On a remarkably newsworthy opening day at European business aviation show Ebace, Cessna unveiled a clean-sheet, long-range design, the Citation Longitude. The airplane, which the company plans to certify by 2017, will feature the same clean-sheet fuselage cross section as the smaller Latitude, which Cessna launched last fall. The new airplane will be much larger and much more capable, however, and will boast an all-new “gently swept” wing with winglets.
Longitude’s range will be 4,000 nm with a ceiling of 45,000 feet. Maximum speed is projected at Mach .86, a very competitive value. Longitude will be able to fly nonstop from New York to Paris, from London to Dubai, or from Beijing to Moscow.

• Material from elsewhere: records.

Simulation summary

PBEsol gives PtRuTa2 in Cmmm (+0.8% [001] uniaxial strain) an atomic volume of 15.8 Å³ per atom.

* MgCdZnSe3 in Imm2: r²SCAN volume 25.9 Å³/atom
* BaPtZn in P6̄m2: r²SCAN+SOC volume 26.1 Å³/atom
* LaLuCu₂O₅ in Cm: r²SCAN volume 12.9 Å³/atom
* YPdBi₂ in P4/nmm: PET-OMAD-S (machine-learned potential) volume 24.3 Å³/atom
* Ca₆PdAu₅ in Cmmm: SevenNet-0 (machine-learned potential) volume 24.1 Å³/atom
* Ag₄In₄Te₃Se₅ in P1: PET-OMat-S (machine-learned potential) volume 31.2 Å³/atom
* ordered W₀.₇₅Mo₀.₂₅ in P4/nmm: EAM (force field) volume 15.8 Å³/atom
* Ta2WMo in P4/mmm: EAM (force field) volume 16.7 Å³/atom
* Ga₄Al₄TeSe₃S₄ in P3m1: PET-OMat-S+D3(BJ) (machine-learned potential) volume 23.5 Å³/atom
* Al₅Ga₃Sb₄As₄ in Cm: SevenNet-l3i5+D3(BJ) (machine-learned potential) volume 26.2 Å³/atom
* MnFeCo₂₀Ni₂ in Amm2: PET-OMat-S (machine-learned potential) volume 10.8 Å³/atom
* In₂Ga₃As₄Sb in Imm2: HSE06 volume 26.2 Å³/atom
* ZrTiS₂Se₂ in P2/m: rVV10 volume 22.8 Å³/atom
* SrAs2SeS3 in P1: MACE-MPA-0 (machine-learned potential) volume 28.8 Å³/atom
* RbHoS2 in R-3m: PBEsol (remark: not the ground state) volume 26.2 Å³/atom; vs expt.: volume 26.87 Å³/atom (293 K, diffraction)
* Ag₂ZnAlTe₄ in C2: r²SCAN volume 30.3 Å³/atom
* Ti₆CoCu₅ in Cmm2: r²SCAN volume 13.9 Å³/atom
* Ga₂SSe₂ in Cm: r²SCAN volume 24.1 Å³/atom
* VNi₂Zn₃ in P4/mmm: SevenNet-l3i5 (machine-learned potential) volume 12.6 Å³/atom
* Cu3Au-type AuAg₃: HSE06 volume 17.6 Å³/atom
* FeCu₄Pd₄ in I4/mmm: PBEsol volume 12.9 Å³/atom
* OsRh₄ in C2/m: PBEsol volume 13.6 Å³/atom
* MgPb₂S₃ in P3̄m1: PBEsol volume 22.9 Å³/atom
* InGa₃P₂Sb₂ in P4̄m2: PBEsol volume 25.5 Å³/atom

Q: What does hybrid DFT (HSE06) give for the vacancy-Cl pair (V_{Si}–Cl_{C}) in 4H-SiC (4H polytype, charge +1, spin 1, on the hexagonal site of Si and the quasi-cubic site of C, about Cs symmetry, nucleus: C with 3 Si at 1.83 to 1.84 Å, with the most spin, mean of 2 alike)?
A: The principal ¹³C hyperfine value (smallest in size) is 33.8 MHz, the principal ¹³C hyperfine value (middle in size) is 34.4 MHz, the principal ¹³C hyperfine value (largest in size) is 109 MHz and the core-polarization part of the isotropic ¹³C hyperfine coupling is -28.4 MHz.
Simulation summary

With DFT-LDA, we obtain for zirconium disulphide (ZrS2) [P-3m1, No. 164] (-1.5% (0001) biaxial strain) a calculated smallest direct gap of 1.288 eV.
With revPBE, we obtain for hafnyl fluoride (HfOF2) [P4/mmm, No. 123] (external pressure of 3 GPa) a calculated smallest direct gap of 3.946 eV.
With GW (G₀W₀@PBEsol), we obtain for scandium orthotantalate (ScTaO4) [Cmmm, No. 65] a calculated smallest direct gap of 4.071 eV.
With r2SCAN0, we obtain for TaVO5 [Pm] a calculated smallest direct gap of 3.450 eV.
Calculations on ordered AlAs0.5Sb0.5 [P-4m2, No. 115] with DFT (PBEsol) yield a calculated smallest direct gap of 0.654 eV.
Calculations on AlBP2 [Pmm2] with HSE06@PBE yield a calculated smallest direct gap of 1.420 eV.
Calculations on Ge1 O6 Si2 [C222, No. 21] (-1.6% (001) biaxial strain) with DFT (PBEsol) yield a calculated smallest direct gap of 4.615 eV.
Calculations on a two-dimensional crystal of germanium(II) sulfide (GeS) with DFT (PBEsol) yield a calculated smallest direct gap of 1.345 eV.
Calculations on Ge1 Mg1 Te3 [Pm, No. 6] (-2.4% (001) biaxial strain) with rev-vdW-DF2 (remark: doubtful: the gap is so narrow that the bands may be crossed or inverted) yield a calculated smallest direct gap of 0.206 eV.
With HSE06@PBE, we obtain for ordered In0.5Ga0.5S [P-3m1, No. 164] (fixed InGaSe2 cell) a calculated smallest direct gap of 1.188 eV.
Calculations on ordered Cd0.5Zn0.5S [P-4m2, No. 115] (-3% (001) biaxial strain) with DFT (PBE) yield a calculated smallest direct gap of 1.336 eV.
Calculations on Ca1 Mg1 O3 Zn1 [P3m1, No. 156] with HSE03 yield a calculated smallest direct gap of 3.312 eV.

The airplane will compete with the Embraer Legacy 650 and the Bombardier Challenger 605. At a price just under $26 million, Longitude will be substantially less, at least in base price, than its formidable large-body competitors.
Perhaps the biggest surprise was the announcement that the engines will be supplied by French manufacturer Snecma in the form of its yet-to-be-certified Silvercrest turbofans. For Snecma, a company well known in commercial aviation for its highly regarded airliner engines, the Cessna win puts it in the thick of a business aviation market for the first time. While the choice represents, arguably, a gamble for Cessna, it is a gamble with an extremely successful company with world class products in its resume and world class resources. The Silvercrest engine will produce 11,000 pounds of thrust to power the 55,000 pound max takeoff weight jet. The engines will not have set TBOs; overhauls will be done on condition.
Longitude represents yet another big win for avionics manufacturer Garmin, which will supply the G5000 touchscreen-controlled integrated avionics suite in the Longitude. The suite is very similar to that in the previously announced Citation Ten and will include autothrottles.
While it features the same fuselage shape as the Latitude, the Longitude will feature a 31-foot long cabin with room for up to eight passengers in a variety of configurations. The cabin will boast the same high-end design sensibilities as the Latitude, along with highly adjustable seats that swivel and recline. There is a large hard door lavatory, though which passengers can access a large pressurized baggage compartment even in flight.
Cessna expects to make first flight in 2016 and to earn FAA certification in 2017. The airplane will be built in Wichita.